Writing down all the settings/configuration before you begin helps. You can upgrade the hosts one by one following your scheme

and watch out for theses ..

  • If you are able to disconnect the SAN, do so! If not check carefully that you don't overwrite a lun while installing

  • On HS ibm blades, you will need to enable the vt instructions and the no execution disable bit in the bios. You'll find it under advanced settings -> cpu

  • Check if the local datastore is empty!

Before you add your scratched hosts to the cluster MAKE SURE THE NETWORK IS CORRECTLY SETUP. You don't want VMs to end in vlans that are not connected to the right uplinks. I also love to ping and vmkping from the console. Also check that you can lookup your hostname, fqdn and your reverse ip.

Some fun extra's here :

Ofcourse our job wouldn't be any fun if you didn't have troubles. Before you start check that all the VMs are using hardware 4/vmware tools. You cannot vmotion between 3.5 and 4 if the hardware is version 3. So before you do anything, check all the vms version and tools. (I learned the hard way that upgrading from 3 to 7 when everything is transfered can be a bummer).
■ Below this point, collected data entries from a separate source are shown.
Relaxed structures from a DFT study of randomly placed interstitial O atoms in Al3Ti (I4/mmm); D022 structure, 12.0 per 100 lattice sites

They can include metastable forms, forms that only their symmetry keeps from distorting, and reference structures, such as a clean host or a free molecule. Many lattices were held, and may come from another functional. Learned potentials proposed many of the starting structures, and made any amorphous part.

A periodic cell (144 Al, 23 O and 48 Ti atoms), relaxed in PBEsol with the lattice free:
215
Lattice="-7.7032 7.7856 -8.7562 3.8647 11.74 8.7997 11.5727 3.897 -8.7687" pbc="T T T"
Al 3.916 11.872 -13.274
Ti 2.011 9.847 -13.172
Ti 5.734 9.785 -13.199
Ti 5.785 13.73 -13.181
Ti 5.76 17.408 -13.21
O 3.841 9.122 -12.427
Al 7.609 9.69 -11.258
Al 2.039 11.782 -11.309
Al 0.07 9.746 -11.208
Al 1.884 7.576 -11.064
Al 5.748 7.612 -10.957
Al -3.826 9.711 -10.961
Al 5.691 11.752 -11.044
Al 7.659 13.644 -10.973
Al 3.887 13.749 -11.035
Al 5.789 15.614 -10.953
Al 1.954 15.602 -10.774
Al 5.828 19.549 -10.758
Al 3.837 9.695 -10.713
O 1.81 11.859 -9.488
O 7.544 9.728 -9.391
O 0.163 9.822 -9.389
Al 9.56 9.772 -8.903
Al 9.613 5.705 -8.83
Al 5.781 5.788 -8.791
Ti 0.063 7.578 -8.846
Ti 7.7 7.657 -8.786
Ti -3.872 7.767 -8.78
Ti 3.733 7.769 -8.819
Al -5.709 9.726 -8.787
Ti -3.782 11.625 -8.8
Ti 3.927 11.695 -8.823
Ti 7.683 11.805 -8.769
Al 5.748 13.654 -8.821
Ti 3.869 15.597 -8.776
Ti 7.717 15.587 -8.768
Al 5.784 17.562 -8.818
Ti 7.753 19.392 -8.78
Al -1.841 9.681 -8.67
Al 5.732 9.719 -8.703
Al 1.901 10 -8.706
Ti -0.164 11.876 -8.719
Al 1.944 13.65 -8.694
Ti -0.015 15.549 -8.692
Al 1.955 17.502 -8.683
Ti 3.888 19.536 -8.699
O 7.732 21.442 -8.17
O 1.78 8.333 -8.004
O -0.754 8.75 -7.409
Al 9.577 7.724 -6.886
Al 5.767 15.637 -6.885
Al 5.752 7.772 -6.805
Al 7.725 9.834 -6.828
Al 9.789 11.71 -6.787
Al 7.766 13.618 -6.824
Al -0.047 13.69 -6.8
Al 0.012 5.693 -6.662
Al 7.687 5.755 -6.729
Al 5.685 11.72 -6.717
Al 3.812 13.622 -6.655
Al 5.757 3.897 -6.594
Al 9.619 3.976 -6.589
Al -3.957 5.798 -6.606
Al 11.59 5.847 -6.643
Al 3.839 5.856 -6.565
Al -5.728 7.861 -6.571
Al -3.821 9.725 -6.568
Al -5.728 11.613 -6.579
Al 1.988 11.644 -6.627
Al -2.011 11.728 -6.588
Al 2.038 15.64 -6.595
Al 9.67 15.579 -6.571
Al 7.766 17.496 -6.647
Al 3.862 17.613 -6.584
Al 5.869 19.364 -6.602
Al -2.006 7.685 -6.537
Al 3.873 9.732 -6.482
Al 11.634 9.749 -6.544
Al -0.019 17.456 -6.532
Al 9.61 19.443 -6.538
Al 7.716 21.568 -6.352
Al 1.886 7.774 -6.282
Al -0.04 10.038 -6.316
O 6.509 7.855 -5.151
O 9.494 7.997 -5.058
O 5.911 15.464 -5.063
O 7.785 9.982 -5.006
O 7.676 13.566 -4.951
O 0.127 13.71 -4.961
O 3.95 21.033 -5.004
Al 0.125 3.798 -4.643
Ti -2.069 5.774 -4.455
Al 3.748 11.6 -4.474
Ti -2.163 13.731 -4.463
Al 7.727 19.276 -4.496
Al 11.38 19.444 -4.458
Ti 5.777 1.958 -4.362
Al 3.868 3.909 -4.364
Ti 1.912 5.809 -4.402
Ti 9.627 5.885 -4.397
Ti 5.753 6.007 -4.425
Al -3.895 7.851 -4.384
Al -0.111 7.887 -4.398
Ti 1.836 9.716 -4.356
Ti 9.88 10.068 -4.447
Al 7.38 11.705 -4.401
Ti 9.821 13.526 -4.425
Ti 2.214 13.79 -4.371
Al 0.195 15.583 -4.427
Ti 9.587 17.393 -4.374
Ti -1.913 17.484 -4.379
Ti 1.95 17.491 -4.38
Ti 5.805 17.551 -4.382
Al 7.641 4.102 -4.338
Al 3.709 7.792 -4.267
Al 11.496 7.827 -4.286
Ti 5.65 9.652 -4.324
Ti -1.984 9.789 -4.327
Al -3.875 11.67 -4.338
Al -0.093 11.844 -4.274
Ti 5.52 13.527 -4.304
Al 7.677 15.481 -4.296
Al 11.57 15.607 -4.344
Al 3.877 19.342 -4.306
Al 0.043 19.46 -4.313
Al 11.851 11.79 -4.155
Al 3.952 15.693 -4.248
Al 7.902 8.053 -4.036
O -0.142 6.161 -3.764
O -1.388 3.935 -3.688
O 9.015 11.752 -3.658
O 1.705 11.872 -3.679
O -1.396 15.417 -3.592
O -0.952 12.894 -2.987
Al 5.768 3.954 -2.253
Al 7.648 5.982 -2.263
Al 0.084 1.836 -2.164
Al 1.932 3.847 -2.211
Al 3.827 5.833 -2.241
Al 11.589 9.798 -2.18
Al 5.752 11.61 -2.182
Al -3.944 13.67 -2.179
Al 7.59 13.683 -2.206
Al 11.588 13.672 -2.187
Al 9.634 15.532 -2.182
Al 1.917 15.559 -2.154
Al 13.53 15.624 -2.191
Al 3.794 17.498 -2.159
Al 7.721 17.482 -2.218
Al 11.558 17.507 -2.193
Al -1.875 19.459 -2.159
Al 1.971 19.517 -2.196
Al 5.691 7.818 -2.1
Al -2.007 7.881 -2.148
Al 1.935 7.861 -2.09
Al -0.042 9.724 -2.128
Al 3.829 9.748 -2.122
Al -2.001 11.632 -2.112
Al 5.736 15.669 -2.105
Al 0.103 17.607 -2.131
Al -1.912 3.779 -1.978
Al 0.045 5.848 -1.986
Al 3.919 13.683 -2.042
Al 7.645 9.658 -1.942
Al 1.935 11.717 -1.852
Al 9.655 11.714 -1.939
Al -1.915 15.69 -1.881
Al 0.115 13.707 -1.755
O 7.458 13.665 -0.367
Al 2.078 5.778 -0.082
Al 5.664 5.916 -0.051
Al 13.573 13.682 -0.122
Ti 0.049 0.077 -0.013
Ti -0.017 3.733 -0.031
Ti 3.811 7.832 0.011
Ti 0.037 7.875 -0.034
Al -1.886 9.784 -0.018
Al 1.956 9.8 0.034
Ti 7.709 11.593 0.017
Ti 3.893 11.726 0.04
Ti 11.568 15.545 0.007
Ti 3.855 15.605 0.038
Al 5.806 17.416 -0.005
Al -1.933 17.604 -0.048
Al 5.746 9.737 0.075
Ti 0.045 11.708 0.085
Al -1.91 13.603 0.088
Ti -0.039 15.638 0.072
Ti 7.748 15.672 0.054
Al 1.885 17.543 0.056
Al 1.978 13.679 0.173
Al 5.709 13.661 0.249
Al 9.615 13.651 0.167
O 0.225 5.777 0.319
Al 1.971 7.87 1.921
Al 11.674 13.658 1.972
Al 3.816 5.808 2.084
Al 5.646 7.82 2.105
Al 0.018 9.815 2.143
Al 3.881 9.861 2.167
Al 9.559 11.636 2.155
Al 1.937 11.725 2.232
Al 5.845 11.709 2.24
Al -0.024 13.625 2.248
Al 1.85 15.609 2.168
Al 5.869 15.58 2.21
Al 3.848 13.65 2.27
Al 7.789 13.655 2.409
O 1.989 7.84 3.765
Ti 1.965 9.936 4.378
Al 3.904 11.763 4.409
Ti 5.834 13.644 4.421
Ti 1.893 13.669 4.407
Al 3.734 7.854 4.472
Al 3.863 9.786 6.453

A periodic cell (144 Al, 23 O and 48 Ti atoms), relaxed in PBEsol with the lattice free:
215
Lattice="13.4324 -1.9936 -4.3959 -1.9334 5.8658 -13.1792 5.7328 13.7293 4.4216" pbc="T T T"
Al 7.527 5.982 -15.314
Al 9.53 3.956 -15.143
Al 11.544 5.938 -15.09
Al 7.787 7.84 -13.532
Al 11.614 3.788 -13.425
Al 15.178 15.66 -13.447
Ti 9.681 5.716 -13.182
Ti 1.838 5.893 -13.205
Ti 5.677 6.008 -13.163
Al 3.665 7.859 -13.22
Al 11.268 7.859 -13.24
Al 7.587 3.861 -13.145
Ti 13.345 5.949 -13.143
Ti 5.709 9.737 -13.147
Ti 13.368 9.723 -13.136
Ti 9.521 9.887 -13.12
Al 7.586 11.727 -13.133
Ti 13.392 13.539 -13.086
Al 11.474 11.64 -12.929
O 13.463 15.869 -12.567
O 9.35 7.753 -12.503
O 7.667 5.596 -12.436
O 6.419 7.848 -12.397
O 13.787 7.815 -12.409
Al 9.805 3.799 -11.243
Al 11.545 1.676 -11.087
Al -0.002 5.788 -11.132
Al 3.819 5.888 -10.999
Al 1.822 7.843 -10.963
Al 3.828 9.746 -11.011
Al 0.015 9.906 -11.019
Al 5.683 11.75 -10.955
Al 15.333 13.625 -10.957
Al 3.825 13.74 -10.976
Al 7.66 13.654 -10.983
Al 5.857 15.591 -10.959
Al 9.547 15.607 -11.031
Al 1.884 3.972 -10.925
Al 11.411 5.972 -10.871
Al 11.465 9.793 -10.902
Al 1.981 11.724 -10.883
Al 9.557 11.729 -10.903
Al 13.461 11.664 -10.899
Al 5.748 3.939 -10.787
Al 13.314 4.138 -10.766
Al 7.627 9.935 -10.831
Al 11.518 13.587 -10.817
Al 11.421 17.742 -10.781
Al 5.742 7.814 -10.726
Al 9.463 7.961 -10.666
Al 13.467 15.554 -10.696
Al 7.712 5.814 -10.61
Al 13.465 7.796 -10.638
O 9.643 3.364 -9.492
Al 13.243 1.938 -9.135
Al 1.82 5.918 -8.906
Al 1.989 9.797 -8.904
Al 13.367 9.81 -8.858
Al 9.525 17.853 -8.866
Al 5.785 1.947 -8.807
Ti 0.071 3.753 -8.821
Ti 3.759 4.011 -8.784
Ti 11.437 4.02 -8.768
Ti 3.761 7.798 -8.785
Ti 7.616 7.865 -8.762
Ti 11.473 7.875 -8.79
Al 5.704 9.782 -8.791
Ti 3.836 11.74 -8.772
Ti 15.38 11.768 -8.793
Al 9.581 13.598 -8.847
Al 5.719 13.745 -8.838
Ti 7.698 15.625 -8.814
Ti 11.472 15.628 -8.789
Ti 3.766 15.703 -8.783
Ti 15.348 15.666 -8.767
Al 5.814 17.562 -8.769
Al 9.609 1.744 -8.693
Ti 7.694 3.909 -8.734
Al 5.706 5.867 -8.703
Al 13.439 5.929 -8.674
Al 9.556 9.85 -8.691
Ti 11.511 11.731 -8.732
Ti 7.639 11.769 -8.749
Al 1.925 13.62 -8.739
Al 13.431 13.649 -8.706
Al 9.543 5.999 -8.63
O -0.074 5.858 -8.205
O 15.1 9.749 -8.177
O 9.574 16.229 -8.119
O 12.697 2.88 -7.643
Al 5.742 11.774 -6.918
Al 1.909 3.901 -6.723
Al 11.466 5.88 -6.673
Al 3.787 9.762 -6.666
Al 7.703 13.737 -6.663
Al 7.633 1.959 -6.616
Al 11.442 1.982 -6.582
Al 3.834 5.875 -6.588
Al 7.617 5.893 -6.555
Al 5.716 7.85 -6.6
Al 9.55 7.828 -6.558
Al 13.322 7.776 -6.554
Al 7.647 9.74 -6.62
Al 11.48 9.786 -6.62
Al 9.524 11.725 -6.567
Al 2.036 11.807 -6.613
Al 13.329 11.784 -6.558
Al 11.432 13.686 -6.571
Al 15.291 13.662 -6.598
Al 3.831 13.773 -6.642
Al 13.326 15.628 -6.632
Al 5.773 15.661 -6.645
Al 3.786 17.621 -6.62
Al 5.758 3.955 -6.532
Al 9.525 3.95 -6.474
Al 13.601 4.018 -6.461
Al 1.993 7.811 -6.526
Al 3.847 1.97 -6.364
Al 15.305 9.759 -6.384
Al 9.611 15.665 -6.422
O 10.065 0.079 -5.232
O 5.777 11.741 -5.09
O 1.667 3.968 -4.808
Al 15.341 7.802 -4.65
Al 15.285 11.7 -4.576
Al 11.727 0.071 -4.466
Ti 1.934 1.847 -4.463
Al 11.478 3.946 -4.491
Al 11.436 7.779 -4.512
Al 11.424 11.679 -4.469
Al 3.908 11.773 -4.455
Ti 17.196 13.539 -4.502
Al 7.72 15.629 -4.546
Al 3.832 15.666 -4.494
Ti 9.559 1.966 -4.374
Ti 5.64 2.085 -4.395
Ti 13.472 2.123 -4.395
Al 7.611 3.93 -4.358
Ti 5.716 5.856 -4.374
Ti 9.458 5.869 -4.376
Ti 13.499 5.868 -4.377
Ti 1.95 6.017 -4.43
Al 3.884 7.824 -4.421
Al 7.624 7.796 -4.391
Ti 5.751 9.693 -4.414
Ti 9.504 9.734 -4.434
Ti 13.398 9.708 -4.406
Ti 2.001 9.764 -4.43
Ti 9.546 13.571 -4.413
Ti 13.349 13.695 -4.361
Ti 5.792 13.802 -4.448
Al 7.622 11.705 -4.329
Al 7.431 0.236 -4.208
Al 3.746 3.964 -4.213
O 11.381 -1.628 -3.789
O 13.526 -0.097 -3.754
O -0.075 2.366 -3.802
O 11.518 5.803 -3.785
O 9.659 15.638 -3.799
O 15.448 5.63 -3.63
Al 15.414 9.883 -2.519
Al 13.303 11.661 -2.47
Al 15.36 13.476 -2.533
Al 11.478 1.956 -2.369
Al 11.349 9.686 -2.39
Al 17.39 11.615 -2.417
Al 5.81 15.553 -2.384
Al 1.966 7.945 -2.295
Al 13.488 7.909 -2.341
Al 3.943 9.791 -2.308
Al 3.829 13.711 -2.286
Al 5.657 0.087 -2.19
Al 3.762 1.979 -2.228
Al 7.558 2.071 -2.229
Al 7.656 5.846 -2.17
Al 3.815 5.934 -2.175
Al 5.79 7.787 -2.242
Al 9.522 7.781 -2.161
Al 7.698 9.784 -2.234
Al 9.635 11.74 -2.187
Al 5.792 11.757 -2.241
Al 7.724 13.622 -2.212
Al 0.058 1.955 -2.06
Al 13.362 3.795 -2.054
Al 9.56 3.919 -2.139
Al 5.684 3.969 -2.136
Al 11.524 13.662 -2.147
Al 1.989 3.959 -1.943
Al 11.593 5.879 -1.904
Al 17.165 7.677 -1.864
Al 15.16 5.779 -1.823
O 13.483 11.137 -0.747
O 13.514 8.476 -0.623
Al 5.792 13.651 -0.315
Al 5.878 9.718 -0.23
Ti 3.85 11.772 -0.176
Al 9.673 9.761 -0.063
Al 1.93 1.971 -0.027
Al 2.009 5.911 0.003
Al 5.77 5.884 0.021
Ti 7.685 7.83 0.017
Ti 11.544 7.788 0.018
Ti 3.947 7.871 -0.031
Ti 7.774 11.7 0.001
Ti 11.581 11.782 0.025
Al 9.611 13.685 0.009
Ti 3.827 3.972 0.073
Ti 15.064 12.12 0.096
Al 13.475 9.84 0.509
O 5.701 11.322 0.644
O 3.438 9.862 0.757
Al 9.598 11.746 2.196
Al 7.663 13.697 2.195
Al 5.861 11.63 2.426
Ti 5.757 13.572 4.285

A periodic cell (144 Al, 23 O and 48 Ti atoms), relaxed in PBEsol with the lattice free:
215
Lattice="-1.9542 -13.4459 -4.3963 13.6898 -1.9349 -4.3575 5.9135 -5.775 13.2042" pbc="T T T"
Ti 11.71 -15.372 -8.717
Al 9.749 -15.384 -6.573
Al 9.785 -11.571 -6.572
Al 11.734 -13.501 -6.523
Al 7.877 -13.436 -6.394
O 12.68 -10.562 -5.616
O 10.73 -8.673 -5.64
O 5.439 -11.437 -4.996
Al 7.898 -15.354 -4.396
Ti 1.973 -13.371 -4.406
Ti 9.853 -13.424 -4.358
Al 11.713 -7.692 -4.361
Al 7.872 -7.602 -4.374
Ti 9.78 -5.702 -4.361
Al 11.75 -15.413 -4.3
Ti 13.665 -13.522 -4.334
Ti 5.911 -13.412 -4.327
Al 11.759 -11.517 -4.312
Ti 9.65 -9.63 -4.257
Ti 6.036 -9.539 -4.32
Ti 13.678 -5.83 -4.331
Al 11.767 -3.886 -4.345
Al 7.913 -11.567 -4.203
Al 3.803 -11.342 -4.21
O 11.75 -9.572 -3.671
Al 5.965 -15.423 -2.509
Al 3.952 -13.377 -2.456
Al 13.678 -3.873 -2.417
Al 11.774 -17.33 -2.297
Al 9.725 -15.352 -2.268
Al 11.74 -13.458 -2.251
Al 0.046 -9.741 -2.252
Al 5.939 -3.89 -2.293
Al 13.666 -15.375 -2.152
Al 0.025 -13.413 -2.232
Al 7.818 -13.444 -2.165
Al 1.971 -7.684 -2.201
Al 3.862 -5.755 -2.206
Al 7.875 -5.83 -2.197
Al 11.707 -5.82 -2.203
Al 9.791 -3.872 -2.154
Al 9.778 -11.58 -2.061
Al 13.708 -11.58 -2.105
Al 1.959 -11.531 -2.135
Al 5.981 -11.455 -2.12
Al 7.864 -9.572 -2.122
Al 5.85 -7.683 -2.148
Al 9.761 -7.675 -2.127
Al 13.766 -7.637 -2.11
Al 7.855 -1.898 -2.127
Al 3.912 -9.635 -2.024
Al 11.753 -9.604 -1.855
O 5.772 -15.663 -0.716
O 4.481 -13.458 -0.727
O 11.174 -17.374 -0.589
O 13.765 -3.87 -0.559
O 5.933 -4.212 -0.459
Al 9.873 -13.582 -0.09
Al 13.689 -13.432 -0.065
Al 1.967 -5.727 -0.052
Ti 7.856 -15.409 0.049
Ti 3.899 -11.551 0.047
Ti 11.744 -11.501 0.041
Ti 15.649 -11.5 0.013
Al 1.926 -9.655 0.019
Al 5.86 -9.637 0.02
Al 9.767 -9.604 0.031
Ti 3.851 -7.728 0.017
Ti 7.829 -7.717 -0.033
Ti 11.751 -7.689 -0.023
Ti 15.573 -7.665 0.027
Ti 0.141 -7.616 0.047
Al 9.778 -5.822 -0.019
Ti 7.948 -3.866 0.009
Ti 11.676 -3.874 0.035
Ti 3.867 -3.848 -0.015
Al 1.957 -1.916 0.023
Al 5.905 -1.823 0.038
Al 9.511 -17.359 0.082
Ti 11.942 -15.612 0.117
Ti 15.631 -15.252 0.074
Ti 3.833 -15.248 0.079
Al 1.846 -13.389 0.103
Ti 7.871 -11.592 0.061
Al 13.709 -9.606 0.054
Al 5.887 -5.967 0.082
Al 13.71 -5.768 0.099
Al 13.961 -17.35 0.328
Al 5.988 -13.44 0.291
O 11.854 -13.609 0.648
Al 3.876 -5.807 1.884
Al 5.849 -3.848 1.922
Al 7.527 -17.274 2.005
Al 1.982 -15.376 1.985
Al 9.766 -11.589 2.02
Al 7.779 -9.599 1.988
Al 11.687 -5.852 1.997
Al 15.612 -13.354 2.148
Al 15.671 -9.579 2.066
Al 7.823 -5.819 2.111
Al 2.01 -3.835 2.126
Al 3.89 -1.869 2.126
Al 9.832 -15.471 2.226
Al 7.851 -13.604 2.242
Al 1.959 -11.512 2.189
Al 3.913 -9.603 2.197
Al 11.753 -9.603 2.203
Al 5.89 -7.772 2.16
Al 1.907 -7.726 2.193
Al 9.771 -7.745 2.167
Al 13.7 -7.695 2.239
Al 15.643 -5.808 2.182
Al 9.87 -3.936 2.179
Al 13.89 -15.4 2.346
Al 5.719 -15.329 2.319
Al 3.905 -13.363 2.281
Al 5.923 -11.517 2.268
Al 13.727 -11.444 2.279
Al 15.715 -17.379 2.378
Al 11.916 -17.162 2.442
Al 11.811 -13.413 2.52
O 3.994 -5.784 3.728
O 13.752 -19.235 3.836
O 7.892 -17.415 3.806
O 2.043 -15.427 3.818
O 9.358 -11.372 3.78
O 5.761 -3.887 3.769
Al 7.863 -7.891 4.195
Al 15.645 -7.835 4.247
Al 15.635 -11.418 4.272
Al 11.763 -7.456 4.252
Ti 9.521 -5.826 4.342
Ti 9.802 -13.461 4.43
Ti 5.861 -13.445 4.449
Ti 17.611 -13.266 4.445
Al 3.894 -11.449 4.365
Ti 5.757 -9.548 4.365
Ti 10.032 -9.502 4.439
Ti 13.502 -9.52 4.445
Ti 6.024 -6.01 4.408
Al 7.657 -3.886 4.449
Ti 2.146 -2.024 4.402
Ti 17.585 -17.408 4.471
Ti 5.768 -17.29 4.468
Ti 9.992 -17.31 4.526
Al 7.814 -15.446 4.518
Al 11.86 -15.309 4.532
Al 15.733 -15.311 4.517
Ti 13.812 -13.398 4.451
Al 7.691 -11.509 4.476
Al 3.886 -7.651 4.452
Ti 13.907 -5.759 4.488
Al 15.641 -19.279 4.616
Ti 13.826 -17.193 4.552
Al 3.845 -15.409 4.565
Al 11.829 -11.541 4.642
Ti 17.611 -5.992 4.551
Al 4.005 -3.995 4.567
Al 11.95 -19.239 4.686
O 15.62 -9.629 5.048
O 7.92 -9.681 5.057
O 11.726 -5.668 5.139
Al 3.883 -13.388 6.275
Al 9.767 -15.298 6.376
Al 17.678 -15.345 6.399
Al 15.709 -6.01 6.411
Al 11.848 -17.258 6.461
Al 7.757 -5.944 6.501
Al 9.797 -19.157 6.633
Al 5.927 -15.404 6.598
Al 7.778 -13.357 6.573
Al 15.67 -13.221 6.555
Al 5.825 -11.448 6.617
Al 3.904 -9.588 6.614
Al 5.822 -7.733 6.644
Al 9.843 -7.639 6.584
Al 3.944 -17.306 6.652
Al 13.752 -15.354 6.692
Al 11.87 -13.442 6.663
Al 13.679 -11.484 6.735
Al 17.714 -11.525 6.689
Al 11.722 -9.591 6.703
Al 13.703 -7.827 6.695
Al 17.735 -7.773 6.704
Al 3.933 -5.802 6.714
Al 5.953 -3.956 6.704
Al 7.889 -17.211 6.812
Al 9.893 -11.658 6.797
Al 7.9 -9.598 6.902
Al 15.729 -9.618 6.902
Al 12.145 -5.768 6.943
O 3.854 -13.402 8.084
O 9.864 -15.195 8.227
Al 10.019 -5.834 8.671
Al 5.884 -17.293 8.846
Al 5.832 -13.382 8.779
Ti 7.87 -11.524 8.791
Al 9.849 -9.607 8.79
Ti 4.028 -7.72 8.828
Ti 7.793 -7.695 8.83
Al 5.848 -5.821 8.801
Ti 7.706 -15.274 8.868
Ti 11.768 -11.543 8.911
Al 13.74 -9.651 8.887
Al 5.923 -9.608 8.857
Ti 15.707 -7.835 8.906
Ti 11.943 -7.667 8.856
Al 9.826 -13.449 8.991
O 9.846 -7.785 9.449
O 8.411 -5.726 9.471
Al 5.947 -11.495 10.963
Al 5.95 -7.698 11.045
Al 7.839 -9.619 11.066
Al 7.878 -5.739 11.237
Al 9.874 -7.699 11.304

While moving a vm, I also encoutered this nice error. "Troubleshooting Migration compatibility error: Virtual machine has CPU and/or memory affinities configured, preventing VMotion". Disabling the cpu affinity in the advanced settings of the VM didn't fix the issue. The VM was still starting on the wrong host. Removing the following out the vmx manually fixed the problem.
sched.cpu.affinity = "0"
sched.cpu.htsharing = "any"
sched.mem.affinity = "all"
Ofcourse this will require downtime of the VM :(

Installing an rpm via yum is possible. I always used rpm -Ivh but you can also use yum localinstall –disablerepo=* . This is nice when you are installing vmware tools on a redhat family VM and are using the vmware tools ISO (when you choose install guest tools in the menu).

PCoIP can frack up you VM's Resolution. We had a user that started a PCoIP session with a VM. We are not sure if the session was not cleanly shut down but when we connected with the console in vCenter our screen size was fracked. Rebooting the vm, didn't help. The only thing that worked was logging on with PCoIP and resize the screen with the PCoIP client.